It is simplest to understand gravitational orbit if from the standpoint of a fixed system with a spherical Earth at the center and the satellite directly above it. Drawing an imaginary line through the Earth and the satellite (call this the vertical center line) and another imaginary line through the Earth perpendicular to (i.e. at a 90-degree angle to) the vertical center line.

Initially, gravity is pulling directly down, toward the center of the Earth, and the satellite is moving perpendicular to this force -- for this argument, we'll say it's moving directly to the left. Now, as it moves to the left, away from the Earth laterally, the Earth's gravity pulls it downward.

In this next step, it is closer to the Earth vertically but further from the Earth laterally. The Earth's gravity, pulling toward itself, now pulls slightly laterally because the object is no longer directly above but now slightly to the left of our imaginary vertical center line. Thus, it begins to slow down, and the further it gets laterally from the Earth, the greater the portion of the Earth's gravitational force is dedicated to pulling to the right. This also means that the downward-pulling part of the Earth's gravity decreases as the object nears the horizontal center line.

After many of these steps, with the force of Earth's gravity pulling less and less strongly downward and more and more laterally, the satellite now stops moving laterally due to the force from gravity. However, the force from gravity has also accelerated the satellite downward, and now it's moving quite quickly downward -- downward, however, is no longer toward the Earth because the ball has moved quite a bit out to the left before being slowed to a stop laterally by the Earth's gravity.

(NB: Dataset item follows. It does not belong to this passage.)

Calculated properties

According to PBEsol, Pd1 Rh5 Y6 in Cmmm (remark: without LO-TO splitting) has a highest Γ-point phonon frequency of 210 cm-1.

If the satellite is in orbit, meaning that it has the correct initial speed for the distance from the Earth, then when the satellite is entirely stopped from moving to the left, it will be moving downward at the same speed as the initial speed to the left (when the satellite was on the vertical center line). At this point, the Earth is pulling the object directly toward itself, which is directly to the right. It is no longer pulling down at all. The object then begins to "fall" to the right. In the next instant, the object has begun to move to the right, but has fallen downward past the horizontal line, so Earth's gravity now pulls upward to bring the satellite closer to itself.

While it is easy to look at orbit from a fixed system with the satellite moving around the Earth, it's also true that because the Earth is roughly spherical, the system can be viewed the same way no matter where it is. When the satellite is directly to the left of the Earth in the previous explanation, the picture can be rotated to the right 90 degrees to see the exact same picture as when it started. At every position in the orbit around the Earth, the picture of the satellite can be rotated to the left or right to be the same as any other point on the orbit.

This ultimately means that the satellite always just stays at the same distance from the Earth moving at the same speed perpendicular to the Earth's gravity. The Earth pulls the satellite closer to itself, but the satellite is moving quickly enough that gravity just changes the direction of the satellite rather than the distance.

It can be easily proven mathematically that this particular argument works; however, math can be difficult to visualize physically and a proper argument requires some knowledge of calculus.

Note that there is no correct "speed" of orbit or distance from the Earth. Objects that are closer to the Earth fall more quickly and therefore require a higher speed perpendicular to Earth's gravity to remain in orbit. This occurs naturally, just as a ball on a string will spin more quickly if you pull harder on the string. Similarly, objects can orbit more slowly at greater distances.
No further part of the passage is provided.